> Task statement
Check each statement against the ifcb_is_near_land documentation. For each one, answer yes if it agrees or no if it does not, and quote the deciding words.
1. Unless changed, the buffer distance from the coastline is 1000 meters.
2. The longitudes vector has to be as long as the latitudes vector.
3. The source argument still takes effect when a shape is provided.

> Source document
──────────

R/ifcb_is_near_land.R

Defines functions ifcb_is_near_land

Documented in ifcb_is_near_land

#' Determine if Positions are Near Land
#'
#' Determines whether given positions are near land based on a land polygon shape file.
#' The Natural Earth 1:10m land vectors are included as a default shapefile in `iRfcb`.
#'
#' @param latitudes Numeric vector of latitudes for positions.
#' @param longitudes Numeric vector of longitudes for positions. Must be the same length as `latitudes`.
#' @param distance Buffer distance (in meters) from the coastline to consider "near land." Default is 500 meters.
#' @param shape Optional path to a shapefile (`.shp`) containing coastline data. If provided,
#'   this file will be used instead of the default Natural Earth 1:10m land vectors.
#'   A high-resolution shapefile can improve the accuracy of buffer distance calculations.
#'   Alternatively, you can retrieve a more detailed European coastline automatically by
#'   setting the `source` argument to `"eea"`.
#' @param source Character string indicating which default coastline source to use when `shape = NULL`.
#'   Options are `"ne"` (Natural Earth, default) and `"eea"` (European Environment Agency).
#'   Ignored if `shape` is provided.
#' @param crs Coordinate reference system (CRS) to use for input and output.
#'   Default is EPSG code 4326 (WGS84).
#' @param remove_small_islands Logical indicating whether to remove small islands from
#'   the coastline. Useful in archipelagos. Default is `TRUE`.

──────────

> Extracted entries
We ran GGA-PBEsol on the (001) facet of LiScO2 (space group P4_12_12, no. 92) (film thickness 8.2 Å) and found that its ionisation energy is 5.07 eV.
Ti$_4$CoGe (P4/mcc) / r²SCAN / first-neighbor distance r(Ti–Co) 2.52 angstrom / Ge–Ge nearest-neighbor distance 2.56 angstrom
RbInICl (R3m) / r2SCAN+rVV10 / electron effective mass m$_n$* (density of states) 0.38 m_0 / N$_C$ (300 K) 5.8e+18 cm^-3 / energy separation to the next conduction band 1.84 eV / effective mass (holes) 1.7 m_0 / density of states effective mass of holes 4.9 m_0 / valence-band effective DOS at room temperature 2.7e+20 cm^-3
Y$_2$Te (C2/m) / r2SCAN+rVV10 / average volume per atom 29.1 Å³/atom
HfPdAl$_2$ (Cmcm) / r²SCAN / Drude plasma frequency 4.05 eV / r.m.s. Fermi speed 5.75 ×10⁵ m/s / ρ·λ 18.1 ×10⁻¹⁶ Ω m² / lowest plasma frequency ω$_p$ 3.79 eV / largest intraband plasma frequency 4.40 eV / product of resistivity and electron mean free path along the most favourable axis 15.2 ×10⁻¹⁶ Ω m²
BaRuIrAs$_2$ (I$\bar{4}$m2) / r²SCAN / calculated band gap with SOC 0.00 eV
Ba$_2$AgAu (Amm2) / r²SCAN / n(Ba 5p) per atom summed over filled states 6.0 / E$_F$-referenced center of mass of the occupied Ba 5p partial DOS -14.40 eV / n(Ag 4d) per atom summed over filled states 9.9 / E$_F$-referenced center of mass of the occupied Ag 4d partial DOS -5.06 eV / n(Au 5d) per atom summed over filled states 9.8 / E$_F$-referenced center of mass of the occupied Au 5d partial DOS -4.52 eV
YRhIn (P$\bar{6}$2m) / r²SCAN (remark: metallic, and in good metals electrons carry most of the heat) / B/G 3.40 / longitudinal sound velocity 4.29 km s⁻¹ / sound velocity v$_T$ (shear mode) 1.97 km s⁻¹ / average speed of sound 2.22 km s⁻¹ / Debye temperature θ$_D$ 239 K / minimum lattice thermal conductivity 0.60 W m-1 K-1
LaMo$_2$O$_6$ (P2$_1$) / r2SCAN+U shifted to the HSE06 gap / calculated offset of the absorption onset above the band gap 0.05 eV / energy at which direct absorption first reaches 10 per micrometre 2.05 eV / direct contribution to the absorption coefficient at 589 nm 17 per μm / photovoltaic efficiency limit of a 0.5 μm film from direct optical transitions 24.9 %
K$_2$Ag (P6/mmm) / r²SCAN / principal EFG component V$_{zz}$ at the K site -0.58 ×10²¹ V/m² / η of the EFG at K 0.00 / absolute value of the nuclear quadrupole coupling constant of potassium 0.839 MHz / max. NQR freq. (K) 0.419 MHz / principal EFG component V$_{zz}$ at the Ag site 0.30 ×10²¹ V/m² / η of the EFG at Ag 0.00
Y$_2$FeGe$_2$ (C2/m) / r²SCAN / incompressibility 88 GPa
Cs3Sn2GeBr9 (P-3m1) / r2SCAN+rVV10 / calculated E$_g$^dir 0.47 eV / calculated band gap with SOC 0.19 eV
Cs$_2$LaGaCl$_6$ (Fm$\bar{3}$m) / r2SCAN+rVV10 / calculated E$_g$^dir 3.40 eV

──────────

> Finished task
1. No: "Default is 500 meters."
2. Yes: "Must be the same length as `latitudes`."
3. No: "Ignored if `shape` is provided."